Friday’s Lex column highlighted the possibility that China’s real reserve growth may be far higher than the published increase in its reserves – and thus a lot more hot money may be flowing into China than the published increase in China’s reserves implies. Michael Pettis – drawing on the work of Logan Wright of Stone and McCarthy – and I have both published online estimates of the “true” pace of Chinese reserve growth. Wang Tao – formerly of the Bank of America – and Stephen Green of Standard Chartered have done similar work.
Hot money flows matter for two reasons.
For China, the scale of hot money inflows are key measure of the sustainability of China’s current policy course – and the efficacy of China’s capital controls. China has hoped to combined higher interest rates than the US with a steady (neither too fast nor too slow) pace of renminbi appreciation. That makes the RMB about as close to a one-way bet as exists in today’s financial markets. Unless the RMB falls against the dollar, an RMB deposit will deliver higher returns than a dollar deposit just because of the interest rate differential. And if the RMB appreciates, the gains are quite large.
That in turn means that the sustainability of China’s current monetary and exchange rate policy rests on the efficacy of its capital controls – controls that keep everyone in the world from trying to profit from a one way bet on China’s currency. Absent effective controls China would have to adjust its policy by either:
- Lower Chinese interest rates to reduce the incentive to hold RMB in spite of ongoing inflationary pressures;
- Stop the RMB’s appreciation against the dollar, again, despite inflationary pressures;
- Or accept a large one-off revaluation, one large enough to end expectations of further RMB appreciation. See Wang Tao’s analysis in Caijing. Frank Gong of JP Morgan seems to be thinking along similar lines.
For the rest of the world, capital inflows matter both because of their implications for the sustainability of China’s exchange rate regime and because the scale of hot money inflows – combined with the scale of China’s trade surplus and FDI inflows – determines the pace of growth in the foreign portfolio of China’s state.
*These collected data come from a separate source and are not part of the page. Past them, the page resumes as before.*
Relaxed structures from a DFT study of interstitial C at the (110) twin boundary in MnP-type NiSi

They can include metastable forms and reference structures, such as a clean host or a free molecule. Learned potentials proposed many of the starting structures, and made any amorphous part.

A slab (CNi72Si72), relaxed in r2SCAN with the first 24 atoms held:
145
Lattice="5.5689 6.1081 0 -5.5689 6.1081 0 0 0 37.12" pbc="T T F"
Si -1.821 2.359 17.306
Si -1.821 8.467 17.306
Ni 0.339 1.717 17.931
Ni -2.386 4.613 17.909
Ni 3.183 4.613 17.909
Ni 0.339 7.825 17.931
Si 1.032 3.9 18.268
Si 1.032 10.008 18.268
Si -3.737 6.305 18.835
Si 1.832 6.305 18.835
Ni -0.304 5.476 19.248
Ni -3.089 8.527 19.225
Ni 2.48 8.527 19.225
Ni -0.304 11.584 19.248
Si -0.96 3.261 19.644
Si -0.96 9.369 19.644
Si -1.754 6.962 20.218
Si 3.815 6.962 20.218
Ni -2.452 4.786 20.535
Ni 3.117 4.786 20.535
Ni 0.395 1.574 20.56
Ni 0.395 7.682 20.56
Si -4.607 5.432 21.175
Si 0.962 5.431 21.175
Si -1.675 5.707 6.491
Si 3.894 5.707 6.491
Ni 0.271 0.658 6.888
Ni -2.463 3.62 6.943
Ni 3.106 3.62 6.943
Ni 0.27 6.767 6.888
Si 0.975 2.776 7.089
Si 0.976 8.884 7.089
Si -3.851 5.211 7.543
Si 1.717 5.211 7.542
Ni -3.094 7.348 8.021
Ni 2.475 7.348 8.021
Ni -0.344 4.441 8.071
Ni -0.344 10.549 8.071
Si -0.963 6.732 8.691
Si 4.606 6.733 8.691
Si -1.857 2.962 8.979
Si -1.857 9.07 8.978
Ni 0.364 2.293 9.464
Ni -2.449 5.237 9.476
Ni 3.12 5.237 9.475
Ni 0.364 8.401 9.464
Si 0.938 4.529 9.973
Si 0.937 10.637 9.973
Si -3.677 6.987 10.336
Si 1.892 6.986 10.336
Ni 2.453 3.123 10.918
Ni -0.329 6.235 10.872
Ni 5.24 6.235 10.872
Ni 2.453 9.232 10.918
Si -0.923 2.388 11.379
Si -0.923 8.497 11.379
Si -1.855 4.838 11.763
Si 3.714 4.838 11.763
Ni 0.35 4.099 12.251
Ni -2.435 7.089 12.316
Ni 3.134 7.089 12.317
Ni 0.35 10.207 12.25
Si -4.625 6.365 12.77
Si 0.944 6.365 12.77
Si 1.859 2.692 13.177
Si 1.859 8.8 13.177
Ni -0.327 1.97 13.665
Ni -3.113 4.954 13.698
Ni 2.456 4.953 13.697
Ni -0.327 8.078 13.664
Si -0.921 4.228 14.151
Si -0.921 10.336 14.151
Si -1.833 6.654 14.597
Si 3.735 6.654 14.597
Ni -5.214 5.934 15.037
Ni 0.355 5.933 15.036
Ni -2.429 2.808 15.074
Ni -2.429 8.916 15.074
Si 0.943 2.054 15.608
Si 0.942 8.162 15.608
Si -3.676 4.53 15.966
Si 1.894 4.53 15.965
Ni -0.318 3.79 16.379
Ni -0.318 9.898 16.38
Ni -3.12 6.758 16.513
Ni 2.448 6.758 16.515
Si -0.885 6.075 16.999
Si 4.684 6.076 17
Si 1.893 3.039 21.461
Si 1.9 9.141 21.472
Ni -0.349 3.729 21.958
Ni -0.331 9.827 21.962
Ni -3.107 6.866 22.106
Ni 2.466 6.856 22.123
Si -0.891 1.503 22.508
Si -0.895 7.601 22.503
Si 3.753 5.133 22.849
Si -1.851 5.133 22.872
Ni -2.438 2.911 23.438
Ni -5.208 5.892 23.402
Ni 0.345 5.886 23.411
Ni -2.429 9.019 23.419
Si 0.964 3.63 23.849
Si 0.949 9.758 23.896
Si -3.726 7.33 24.331
Si 1.845 7.329 24.33
Ni -0.336 8.058 24.75
Ni -0.328 1.945 24.759
Ni -3.122 5.075 24.822
Ni 2.473 5.079 24.757
Si -0.941 5.835 25.331
Si 4.684 5.789 25.334
Si -1.851 3.359 25.68
Si -1.857 9.469 25.675
Ni 0.354 4.113 26.084
Ni -2.462 7.23 26.214
Ni 3.165 7.206 26.203
Ni 0.351 10.174 26.214
Si 0.894 1.841 26.738
Si 0.959 7.89 26.673
Si 1.846 5.513 27.027
Si -3.692 5.514 27.15
Ni 2.402 3.288 27.574
Ni -0.322 6.213 27.606
Ni 2.464 9.371 27.604
Ni 5.273 6.216 27.659
Si -0.928 4.018 27.97
Si -1.055 10.151 28.033
Si 3.796 7.68 28.44
Si -1.843 7.656 28.474
Ni 0.314 8.522 28.724
Ni 3.099 5.543 28.905
Ni 0.315 2.402 28.983
Ni -2.392 5.411 29.037
Si -4.536 6.258 29.611
Si 1.958 3.846 29.907
Si 1.683 9.921 29.896
Ni -0.123 4.738 29.993
C 1.628 5.735 30.131
Ni 2.307 7.646 30.078
Ni -0.348 10.702 30.085
Ni -3.159 7.851 30.204
Si 0.111 6.88 30.31
Si -1.607 3.118 30.407
Si -1.225 8.78 30.79

A slab (CNi72Si72), relaxed in r2SCAN with the first 24 atoms held:
145
Lattice="5.5689 6.1081 0 -5.5689 6.1081 0 0 0 37.12" pbc="T T F"
Si -1.821 2.359 17.306
Si -1.821 8.467 17.306
Ni 0.339 1.717 17.931
Ni -2.386 4.613 17.909
Ni 3.183 4.613 17.909
Ni 0.339 7.825 17.931
Si 1.032 3.9 18.268
Si 1.032 10.008 18.268
Si -3.737 6.305 18.835
Si 1.832 6.305 18.835
Ni -0.304 5.476 19.248
Ni -3.089 8.527 19.225
Ni 2.48 8.527 19.225
Ni -0.304 11.584 19.248
Si -0.96 3.261 19.644
Si -0.96 9.369 19.644
Si -1.754 6.962 20.218
Si 3.815 6.962 20.218
Ni -2.452 4.786 20.535
Ni 3.117 4.786 20.535
Ni 0.395 1.574 20.56
Ni 0.395 7.682 20.56
Si -4.607 5.432 21.175
Si 0.962 5.431 21.175
Si -1.678 5.716 6.49
Si 3.89 5.716 6.491
Ni 0.267 0.666 6.888
Ni -2.466 3.628 6.942
Ni 3.102 3.629 6.942
Ni 0.267 6.775 6.888
Si 0.972 2.784 7.089
Si 0.972 8.892 7.088
Si -3.854 5.219 7.542
Si 1.714 5.22 7.542
Ni -3.097 7.357 8.02
Ni 2.472 7.357 8.02
Ni -0.347 4.449 8.071
Ni -0.347 10.557 8.07
Si -0.967 6.741 8.691
Si 4.603 6.741 8.691
Si -1.86 2.97 8.978
Si -1.86 9.078 8.978
Ni 0.361 2.301 9.464
Ni -2.452 5.245 9.476
Ni 3.117 5.245 9.475
Ni 0.361 8.409 9.463
Si 0.935 4.537 9.973
Si 0.935 10.645 9.973
Si -3.681 6.994 10.336
Si 1.888 6.994 10.336
Ni 2.45 3.131 10.918
Ni -0.332 6.242 10.872
Ni 5.237 6.242 10.872
Ni 2.45 9.239 10.918
Si -0.926 2.395 11.379
Si -0.926 8.503 11.378
Si -1.857 4.845 11.763
Si 3.712 4.845 11.763
Ni 0.348 4.105 12.251
Ni -2.438 7.095 12.316
Ni 3.131 7.095 12.316
Ni 0.348 10.213 12.25
Si -4.627 6.37 12.77
Si 0.942 6.371 12.77
Si 1.856 2.698 13.176
Si 1.857 8.806 13.176
Ni -0.329 1.975 13.665
Ni -3.115 4.959 13.698
Ni 2.454 4.958 13.697
Ni -0.329 8.083 13.664
Si -0.923 4.232 14.151
Si -0.923 10.341 14.15
Si -1.835 6.658 14.596
Si 3.734 6.658 14.597
Ni -5.215 5.937 15.037
Ni 0.354 5.936 15.036
Ni -2.43 2.811 15.075
Ni -2.43 8.92 15.074
Si 0.942 2.056 15.608
Si 0.942 8.164 15.608
Si -3.678 4.533 15.966
Si 1.892 4.533 15.966
Ni -0.319 3.792 16.38
Ni -0.319 9.899 16.378
Ni -3.121 6.759 16.512
Ni 2.447 6.759 16.513
Si -0.886 6.076 16.999
Si 4.682 6.076 17
Si 1.892 3.037 21.463
Si 1.901 9.142 21.471
Ni -0.346 3.724 21.957
Ni -0.338 9.829 21.95
Ni -3.106 6.86 22.11
Ni 2.465 6.859 22.116
Si -0.889 1.497 22.513
Si -0.891 7.6 22.506
Si -1.844 5.128 22.866
Si 3.737 5.127 22.857
Ni -2.434 2.901 23.441
Ni -5.216 5.883 23.413
Ni 0.352 5.882 23.408
Ni -2.435 9.01 23.416
Si 0.95 3.617 23.859
Si 0.958 9.736 23.862
Si -3.714 7.317 24.342
Si 1.859 7.311 24.343
Ni -0.333 1.928 24.776
Ni -3.116 5.06 24.8
Ni 2.456 5.058 24.775
Ni -0.329 8.044 24.757
Si -0.932 5.793 25.316
Si 4.641 5.793 25.324
Si -1.864 3.341 25.705
Si -1.86 9.443 25.665
Ni 0.34 4.065 26.111
Ni 0.362 10.197 26.121
Ni -2.438 7.183 26.229
Ni 3.14 7.195 26.251
Si 0.922 1.831 26.738
Si 0.921 7.924 26.702
Si 1.828 5.477 27.031
Si -3.721 5.495 27.129
Ni 2.443 3.26 27.578
Ni -0.331 6.184 27.608
Ni 5.273 6.215 27.605
Ni 2.439 9.348 27.624
Si -0.957 3.976 28.029
Si -0.95 10.08 27.988
Si -1.818 7.634 28.459
Si 3.822 7.669 28.544
Ni 3.168 5.502 28.799
Ni 0.304 8.413 28.88
Ni 0.363 2.342 28.964
Ni -2.467 5.419 29.002
Si 1.111 6.263 29.428
Si -4.606 6.239 29.638
Si 1.82 3.926 29.918
Si 1.636 10.001 29.875
Ni -0.246 4.682 30.028
Ni 2.353 7.909 30.141
Ni -3.075 7.843 30.202
Ni -0.516 10.556 30.166
Si -1.611 3.162 30.619
C -2.157 9.635 30.736
Si -0.939 8.288 31.001

A slab (CNi72Si72), relaxed in r2SCAN with the first 24 atoms held:
145
Lattice="5.5689 6.1081 0 -5.5689 6.1081 0 0 0 37.12" pbc="T T F"
Si -1.821 2.359 17.306
Si -1.821 8.467 17.306
Ni 0.339 1.717 17.931
Ni -2.386 4.613 17.909
Ni 3.183 4.613 17.909
Ni 0.339 7.825 17.931
Si 1.032 3.9 18.268
Si 1.032 10.008 18.268
Si -3.737 6.305 18.835
Si 1.832 6.305 18.835
Ni -0.304 5.476 19.248
Ni -3.089 8.527 19.225
Ni 2.48 8.527 19.225
Ni -0.304 11.584 19.248
Si -0.96 3.261 19.644
Si -0.96 9.369 19.644
Si -1.754 6.962 20.218
Si 3.815 6.962 20.218
Ni -2.452 4.786 20.535
Ni 3.117 4.786 20.535
Ni 0.395 1.574 20.56
Ni 0.395 7.682 20.56
Si -4.607 5.432 21.175
Si 0.962 5.431 21.175
Si -1.678 5.714 6.49
Si 3.891 5.714 6.49
Ni 0.268 0.664 6.887
Ni -2.466 3.626 6.941
Ni 3.103 3.626 6.941
Ni 0.267 6.773 6.887
Si 0.972 2.782 7.088
Si 0.973 8.89 7.088
Si -3.854 5.217 7.542
Si 1.714 5.217 7.542
Ni -3.097 7.354 8.019
Ni 2.472 7.354 8.019
Ni -0.347 4.447 8.07
Ni -0.347 10.555 8.07
Si -0.966 6.738 8.691
Si 4.603 6.738 8.691
Si -1.859 2.967 8.977
Si -1.859 9.075 8.977
Ni 0.361 2.299 9.463
Ni -2.452 5.242 9.475
Ni 3.117 5.242 9.475
Ni 0.361 8.407 9.463
Si 0.935 4.534 9.972
Si 0.935 10.642 9.972
Si -3.68 6.992 10.335
Si 1.889 6.992 10.335
Ni 2.45 3.128 10.917
Ni -0.332 6.24 10.872
Ni 5.237 6.24 10.872
Ni 2.45 9.236 10.917
Si -0.926 2.393 11.378
Si -0.926 8.501 11.378
Si -1.857 4.842 11.763
Si 3.712 4.843 11.762
Ni 0.348 4.103 12.25
Ni 0.348 10.211 12.25
Ni -2.437 7.093 12.315
Ni 3.131 7.093 12.315
Si -4.627 6.369 12.77
Si 0.942 6.368 12.77
Si 1.857 2.696 13.175
Si 1.857 8.805 13.176
Ni -0.329 1.973 13.664
Ni -3.115 4.957 13.698
Ni 2.454 4.957 13.697
Ni -0.328 8.081 13.664
Si -0.923 4.231 14.15
Si -0.923 10.34 14.15
Si -1.835 6.657 14.595
Si 3.734 6.657 14.596
Ni -5.215 5.936 15.037
Ni 0.354 5.936 15.037
Ni -2.43 2.81 15.075
Ni -2.43 8.918 15.074
Si 0.942 2.056 15.607
Si 0.942 8.163 15.607
Si -3.677 4.532 15.966
Si 1.892 4.532 15.965
Ni -0.318 3.791 16.379
Ni -0.319 9.899 16.379
Ni -3.121 6.759 16.512
Ni 2.447 6.759 16.514
Si -0.886 6.076 16.999
Si 4.683 6.076 17
Si 1.893 3.037 21.466
Si 1.901 9.141 21.469
Ni -0.348 3.727 21.952
Ni -0.334 9.825 21.957
Ni -3.109 6.862 22.103
Ni 2.468 6.856 22.12
Si -0.887 1.498 22.515
Si -0.896 7.597 22.502
Si -1.849 5.13 22.873
Si 3.742 5.124 22.852
Ni -2.432 2.906 23.432
Ni -5.216 5.88 23.415
Ni 0.351 5.885 23.403
Ni -2.436 9.006 23.424
Si 0.949 3.62 23.855
Si 0.959 9.738 23.873
Si -3.723 7.313 24.332
Si 1.869 7.315 24.35
Ni -0.329 8.049 24.746
Ni -0.335 1.934 24.78
Ni -3.123 5.058 24.822
Ni 2.458 5.064 24.758
Si -0.937 5.803 25.308
Si 4.649 5.801 25.339
Si -1.861 3.336 25.69
Si -1.859 9.454 25.67
Ni 0.334 4.074 26.104
Ni 0.348 10.199 26.147
Ni -2.447 7.206 26.213
Ni 3.149 7.187 26.284
Si 0.941 7.919 26.672
Si 0.896 1.825 26.751
Si 1.826 5.472 27.014
Si -3.73 5.518 27.13
Ni 2.426 3.246 27.588
Ni -0.315 6.18 27.578
Ni 2.454 9.381 27.587
Ni 5.258 6.22 27.675
Si -0.947 3.981 28.032
Si -1.011 10.105 28
Si -1.802 7.631 28.466
Si 3.769 7.689 28.591
Ni 3.109 5.516 28.834
Ni 0.336 8.469 28.783
Ni 0.352 2.348 28.997
Ni -2.444 5.44 28.969
Si 1.058 6.242 29.49
Si -4.539 6.298 29.633
Si 1.88 3.884 29.859
Si 1.703 10.029 29.902
Ni -0.275 4.637 30.075
Ni -0.405 10.696 30.054
Ni -3.064 7.891 30.215
Ni 2.321 7.942 30.279
Si -1.525 3.027 30.685
C 0.533 7.49 30.741
Si -0.957 8.538 30.77

A slab (CNi72Si72), relaxed in r2SCAN with the first 24 atoms held:
145
Lattice="5.5689 6.1081 0 -5.5689 6.1081 0 0 0 37.12" pbc="T T F"
Si -1.821 2.359 17.306
Si -1.821 8.467 17.306
Ni 0.339 1.717 17.931
Ni -2.386 4.613 17.909
Ni 3.183 4.613 17.909
Ni 0.339 7.825 17.931
Si 1.032 3.9 18.268
Si 1.032 10.008 18.268
Si -3.737 6.305 18.835
Si 1.832 6.305 18.835
Ni -0.304 5.476 19.248
Ni -3.089 8.527 19.225
Ni 2.48 8.527 19.225
Ni -0.304 11.584 19.248
Si -0.96 3.261 19.644
Si -0.96 9.369 19.644
Si -1.754 6.962 20.218
Si 3.815 6.962 20.218
Ni -2.452 4.786 20.535
Ni 3.117 4.786 20.535
Ni 0.395 1.574 20.56
Ni 0.395 7.682 20.56
Si -4.607 5.432 21.175
Si 0.962 5.431 21.175
Si -1.679 5.719 6.492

That matters for a host of reasons. Suppose fx traders see the PBoC selling $60 billion worth of dollars for euros and pounds in a single quarter. If China’s reserves are increasing by $120 billion, that kind of scale would suggest diversification at the margin – i.e. China is trying to reduce the dollar share of its overall portfolio. If China’s reserves – counting the funds in the CIC and state banks – are growing by $200-240 billion, such sales would be consistent with maintaining the current dollar share of China’s reserves. China’s purchases have an impact on a host of asset markets.
So what is going on –
In the comments on an earlier post, a reader requested a graph showing the contribution of valuation gains to China’s reserves growth. I have consequently plotted both China’s “headline” reserve growth against the likely sources of its reserve growth – valuation gains on its existing holdings, its trade surplus, its estimated interest income and FDI inflows. The gap between reserve growth and these known inflows is the standard measure of “hot money”.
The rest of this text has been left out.